From the 10th to the 13th of June 2025, the Department of Movement and Exercise Science organised the first Summer School of the TReND project in Bern. TReND is a doctoral network (Translational Research Network in Motor Disorder Rehabilitation) funded by the EU as part of the Marie Skłodowska-Curie Actions, to which Ernst-Joachim Hossner, Stephan Zahno and Ralf Kredel are associated through SERI funding and in which Constanze Dammeyer is pursuing her doctorate. In addition to keynote lectures, training sessions and an accompanying social programme – entirely organized by Damian Beck –, there were also innovative supervision formats such as a speed dating round to deepen networking among doctoral students researching in Belgium, Germany, France, Israel, the Netherlands, Sweden, Switzerland and the United Kingdom with the supervisors of the network (see photo).
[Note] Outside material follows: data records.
DFT results

Q: What does DFT-r2SCAN give for the CsCl-type RhAl(110) / C11b WSi2(110) junction (listed from the bottom up, matched at 11:8 surface cells, strained by up to 2.1%, each crystal's close-packed rows turned from the last one's by 13°) (remark: an idealized interface)?
A: The net QTAIM charge per unit area of the lower RhAl is 1.1 e/nm² and the net areal Bader charge of the upper WSi2 layer is -1.1 e/nm².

Simulation summary

r²SCAN gives PdK2As2 (Cmcm) an E_f of -0.46 eV atom⁻¹. r2SCAN+U predicts that CoK2O3 (Cmcm) has an E_f of -1.40 eV atom⁻¹.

| Compound | Space group | Case | Method | Result |
|---|---|---|---|---|
| ZnZrSc2 | - | (110)-oriented film, thickness t ≈ 9 Å (ordered-cell indices) | mTASK | density of states within about 0.2 eV of the Fermi level 0.424 states/eV per atom |
| NiAs-type ScTe | #194 | substitutional tungsten impurity at the scandium site, 25% W substitution | WC | density of states within about 0.4 eV of the Fermi level 0.793 states/eV per atom |
| SnWS2Te2 | #8 | freestanding sheet, 1 ML | r2SCAN+rVV10 | calculated band gap 0.00 eV |
| Pt2SnVSe8 | #12 | - | rVV10 | bulk modulus 49 GPa |
| Mn2CrSi | #225 | (1 1 0) facet, film 3.9 angstroms in thickness | PBEsol+DMFT | largest lasting moment of a d shell in the paramagnet 1.292 μB; largest instantaneous moment of a d shell 2.374 μB; mass enhancement of the quasiparticles 2.554 |
| AuPd3La2As4 | #115 | neutral oxygen interstitial, supercell size: 30 atoms, reference: pure elements | DFT-r2SCAN | defect formation energy -2.00 eV |
| HgZn7SeTe7 | Pm | neutral Hg-on-Zn antisite (site 2 of 7), 32-atom cell, from the pure elements | DFT-PBEsol | defect formation energy 0.68 eV |
| Ga3In2PAs4 | #8 | substitutional tin impurity at the indium site (next to 3 As and 1 P), site fraction 1/6 | PET-OMat-S (machine-learned potential) | substitution energy 0.52 eV |
| LaLiNaKI6 | #146 | - | BLYP+D3(BJ) | calculated band gap 2.72 eV |
| Ga2SSe2 | #9 | - | GW (G₀W₀@HSE06) | calculated widest gap near the Fermi level 3.065 eV; calculated gap between filled and empty levels 3.065 eV |
| Na2MgAlF7 | Imma | S substituting for F (next to 1 Al), 1 in 28 | DFT-HSE06 | lattice constant a 7.131 Å; lattice constant b 10.04 Å; lattice constant c 7.504 Å; mean distance from the doped site to its nearest neighbour 2.321 Å; change in volume per atom 3.232 % |
| AlNi4Zr5 | #83 | substitutional scandium impurity at the zirconium site (4-fold site), site fraction 1/15 | DFT-r2SCAN | density of states within about 0.4 eV of the Fermi level 0.715 states/eV per atom |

At the r2SCAN level, the Mo-doped (11-23)[1-100] symmetric tilt GB in hcp Ru (solute coverage of one atom per 0.83 nm²) (remark: not checked against measurements; the host has moments that may be an artifact) shows a FS segregation energy with the solute in its most stable site on either fracture surface, substitutional site in bulk Ru as zero (negative = bound) of -0.29 eV. According to r2SCAN, Ta segregated to the coincidence interface between Ru(0001) and TiN(001) (one solute atom per 1.01 nm², with TiN strained 3.1% and -0.2% to fit a 16:11 surface-cell match at 4.3° rotation) (remark: not checked against measurements; an idealized interface, with no sites tried inside the TiN) has a surface segregation energy, substitutional solute in bulk Ru to the Ru fracture surface, negative if bound of -0.53 eV.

The contribution of the Bern sub-project to the TReND network primarily addresses the problem of dealing with uncertainty in elderly people and the development of new approaches to maintaining or even improving gait stability. This also creates synergies with current work by the movement-science research group on sensorimotor control under risk (postdoc project by Stephan Zahno), on Bayesian integration for the purpose of reducing uncertainty (doctoral project by Damian Beck) and on sensory integration in interpersonal coordination (doctoral project by Mathilde Truffer). Relevant publications on this topic include:

Beck, D., Hossner, E.-J., & Zahno, S. (2023). Mechanisms for handling uncertainty in sensorimotor control in sports: A scoping review. International Review of Sport and Exercise Psychology. Advance online publication. https://doi.org/10.1080/1750984X.2023.2280899

*Beck, D., *Zahno, S., Kredel, R., & Hossner, E.-J. (2025). From simple lab tasks to the virtual court. Bayesian integration in tennis. Journal of Neurophysiology, 134, 303–313. https://doi.org/10.1152/jn.00434.2024

*Zahno, S., *Beck, D., Hossner, E.-J., & Kording, K. (2025). Humans can learn bimodal priors in complex sensorimotor behaviour. bioRxiv. https://doi.org/10.1101/2025.02.12.637788

Beck, D., Hossner, E.-J., & Zahno, S. (2025). Exploiting prior knowledge in continuous decision-making under uncertainty: The case of tennis experts. Research Square. https://doi.org/10.21203/rs.3.rs-7154501/v1

Zahno, S., Beck, D., Kredel, R., Klostermann, A., & Hossner, E.-J. (2025). Risk optimization during ongoing movement: Insights from movement and gaze behavior in throwing. Journal of Neurophysiology, 134, 94–106. https://doi.org/10.1152/jn.00606.2024

Other current research projects by department members relate to the connection between night-time sleep and athletic performance (Daniel Erlacher), motor control and learning in dance (Andrea Schärli), biomechanical-technological applied research on coordination training (Ralf Kredel, Heinz Hegi), the use of contextual knowledge in handball decision-making (Lukas Magnaguagno), the promotion of game-intelligent behaviour in football (Stephan Zahno), precision performance in rifle shooting (Dino Tartaruga), and motor learning in lucid dreaming (Emma Peters, Xinlin Wang).